I’m known for preferring character-led books with a strong voice, so usually I’m looking for characters with big personalities who lay their emotions out for all to see. I don’t want passive characters who just observe the world around them, so I suppose I do use this editing note quite a bit.
I use this note when something happens in the narrative and the main character (MC) doesn’t react to it. For example:
He moved closer to me, so close that I could feel the warmth of his breath on my cheek. This was it, time for my dreams to become reality. I pressed my lips to his.
“What the…?” He jumped up startled. “Sorry, I didn’t mean…”
“Oh, no it was me! I’m sorry.”
“No, no, it’s fine. Let’s just put the movie on.”
He dropped back on the sofa and wrapped his arm around me, like nothing had happened.
So in this quickly dashed off example, the POV character should be confused, embarrassed, angry or something! She needs to react to what has happened, and let the reader know how she is feeling. Otherwise we’re left guessing. This reaction could be done physically – ‘I felt blood rush to my cheeks.’ Or it could be a mix of emotional and physical: ‘My stomach churned as embarrassment mixed with the pizza now threatening a comeback.’ But we need to get inside her head.
Another example is when I see the MC witnessing dialogue between other characters. ‘Mum said X, Dad said Y, Mum said Z,’ etc. The MC is observing the interaction between other characters, but not reacting to what she’s observing. You need to break into this dialogue with the MC’s thoughts on what is being said.
Think about it like this – in every scene, a net hangs over everything your MC can see and hear. So when any movement or sound happens, a ripple effect means the MC is affected by this movement or sound. How does this make her feel?
People are constantly thinking and making decisions all the time and you don’t want to overload your narrative with too many feels, but you can’t just have your characters just observe, especially in first-person POV.

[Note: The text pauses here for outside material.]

First-principles data

According to r2SCAN+rVV10, C11H19N3O6 in P-1 has a cell volume per atom of 8.2 Å³/atom. At the r2SCAN meta-GGA level, AuCoTa in I4mm shows a mean atomic spin moment of cobalt including its induced spin density of 0.90 μB. According to r2SCAN meta-GGA, AlIn2Mg6 in C2/c has a cell volume per atom of 22.1 Å³/atom. At the r2SCAN+rVV10 level, Mg2LiK3Cl8 in P-3m1 shows a hole effective mass m_h* in the (001) plane of 1.9 m₀. According to r2SCAN meta-GGA, C14 Laves phase Tc2Dy has a mean Bader atomic volume of dysprosium of 15.6 Å3 and a mean Bader atomic volume of technetium of 19.5 Å3. According to r2SCAN meta-GGA, SnGaO2 in R-3m has a L* (CIELAB colour) of 86, a color coordinate a* of -2, a colour coordinate b* of 5 and a C* (CIELAB color) of 5. According to HSE06 hybrid DFT, CeNa3Br6 in C2 has a calculated band gap of 4.84 eV. According to r2SCAN meta-GGA, Lu5Ge3O in P63/mcm has a Ge-site V_zz of 6.97 ×10²¹ V/m², a Ge quadrupolar asymmetry parameter η_Q of 0.16, a modulus of the germanium nuclear quadrupole coupling e²Qq/h of 33.0 MHz, a frequency of the uppermost Ge NQR line of 5.49 MHz, an O-site V_zz of 0.91 ×10²¹ V/m² and an O quadrupolar asymmetry parameter η_Q of 0.00. According to r2SCAN meta-GGA, ZnIrBa2 in Amm2 has a small-sphere absorption in water over the 400–700 nm range of 18 μm²/μm³ and a small-sphere absorption in water over the 700–1350 nm range of 6.0 μm²/μm³. According to HSE06 hybrid DFT, NaRhTe2 in P-3m1 has a calculated minimum direct band gap of 1.13 eV, a calculated band gap including spin-orbit coupling of 0.48 eV and a calculated smallest direct gap including spin–orbit coupling (SOC) of 1.02 eV. At the r2SCAN meta-GGA level, Sn3Y4La2O2 in I4/mmm shows a relative change in magnetic moment per unit volumetric strain, (dM/M)/(dV/V) of -0.39 and a K of 73.8 GPa. According to r2SCAN meta-GGA, SnNa2TeO6 in P21/c has a Te-site V_zz of -1.17 ×10²¹ V/m² and a Te quadrupolar asymmetry parameter η_Q of 0.82.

With third-person POV, you need to watch out even more for scenes where the MC is just observing and not interacting with what is going on around them. Anyone who has ever read any of Rainbow Rowell’s books will know that you can get tons of emotion and feels from third-person POV MCs if done well. Read her books if you want a masterclass on this!
So when editing, look back at your key scenes and ask yourself, ‘And how does that make my character feel?’
And clients, if you’re reading this, please don’t get those tattoos!